Give back the full data character for character.

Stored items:
----

In the lab, Fe3Ge (Fm-3m) shows a saturation moment per atom of 1.323 μB (saturation magnetisation). According to r2SCAN, D03 Fe3Ge (remark: doubtful) has a net magnetization of 1.8 μB per atom.
At the WC level, LaBiTiAlO6 [R3] shows a net magnetization of 0.1 μB per atom.
According to r2SCAN, Cr2RhAu5 [I4/mmm] has a net magnetization of 1.0 μB per atom.
According to HSE06, Co8Pd [I4/mmm, no. 139] (+3% biaxial strain in the (001) plane, other dimensions held) (remark: doubtful: it relaxed to a cell whose proportions differ from the given one's by over 8%) has a net magnetization of 1.9 μB per atom.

* PbSc2HfO6 in P4/mmm: PBE (remark: doubtful) directionally averaged hole effective mass (harmonic mean) 1.356 mₑ
* gamma-gallium selenide in R3m, +1.2% biaxial strain in the (0001) plane: HSE06@PBE calculated energy band gap 1.4 eV; vs expt.: unstrained GaSe (R3m): band gap 2.1 eV (Photoluminescence)
* Ag2La2Ge3O10 in I4/mmm: MACE-MPA-0+D3(BJ) (machine-learned potential) single-crystal elastic constant C11 252.5 GPa, single-crystal elastic constant C12 101.4 GPa, single-crystal elastic constant C13 94.45 GPa, single-crystal elastic constant C33 170.5 GPa, single-crystal elastic constant C44 -72.51 GPa
* InP in P-6m2: GFN1-xTB (tight binding) B0 87 GPa; vs expt.: InP (cubic, F-43m): bulk modulus 71 GPa
* SrPbZr2O6 in P4/mmm: r2SCAN (remark: doubtful) conduction-band effective mass 0.81 mₑ
* Al5GaP3As3 in P3m1, +2% biaxial strain in the (0001) plane: PBEsol+D3(BJ) volume 22 Å³ per atom
* zirconium tetrabromide (ZrBr4) in P2/c, -1.5% biaxial strain in the (001) plane: r²SCAN+D3(BJ) volume 32 Å³ per atom
* WTaS4 in P-6m2: PBE+D3(BJ) cell parameter a 3.228 angstrom, c-axis length 12.02 angstrom, ρ_calc 7.546 g/cc, mean nearest-neighbour (NN) spacing 2.437 angstrom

----

== Answer ==
In the lab, Fe3Ge (Fm-3m) shows a saturation moment per atom of 1.323 μB (saturation magnetisation). According to r2SCAN, D03 Fe3Ge (remark: doubtful) has a net magnetization of 1.8 μB per atom.
At the WC level, LaBiTiAlO6 [R3] shows a net magnetization of 0.1 μB per atom.
According to r2SCAN, Cr2RhAu5 [I4/mmm] has a net magnetization of 1.0 μB per atom.
According to HSE06, Co8Pd [I4/mmm, no. 139] (+3% biaxial strain in the (001) plane, other dimensions held) (remark: doubtful: it relaxed to a cell whose proportions differ from the given one's by over 8%) has a net magnetization of 1.9 μB per atom.

* PbSc2HfO6 in P4/mmm: PBE (remark: doubtful) directionally averaged hole effective mass (harmonic mean) 1.356 mₑ
* gamma-gallium selenide in R3m, +1.2% biaxial strain in the (0001) plane: HSE06@PBE calculated energy band gap 1.4 eV; vs expt.: unstrained GaSe (R3m): band gap 2.1 eV (Photoluminescence)
* Ag2La2Ge3O10 in I4/mmm: MACE-MPA-0+D3(BJ) (machine-learned potential) single-crystal elastic constant C11 252.5 GPa, single-crystal elastic constant C12 101.4 GPa, single-crystal elastic constant C13 94.45 GPa, single-crystal elastic constant C33 170.5 GPa, single-crystal elastic constant C44 -72.51 GPa
* InP in P-6m2: GFN1-xTB (tight binding) B0 87 GPa; vs expt.: InP (cubic, F-43m): bulk modulus 71 GPa
* SrPbZr2O6 in P4/mmm: r2SCAN (remark: doubtful) conduction-band effective mass 0.81 mₑ
* Al5GaP3As3 in P3m1, +2% biaxial strain in the (0001) plane: PBEsol+D3(BJ) volume 22 Å³ per atom
* zirconium tetrabromide (ZrBr4) in P2/c, -1.5% biaxial strain in the (001) plane: r²SCAN+D3(BJ) volume 32 Å³ per atom
* WTaS4 in P-6m2: PBE+D3(BJ) cell parameter a 3.228 angstrom, c-axis length 12.02 angstrom, ρ_calc 7.546 g/cc, mean nearest-neighbour (NN) spacing 2.437 angstrom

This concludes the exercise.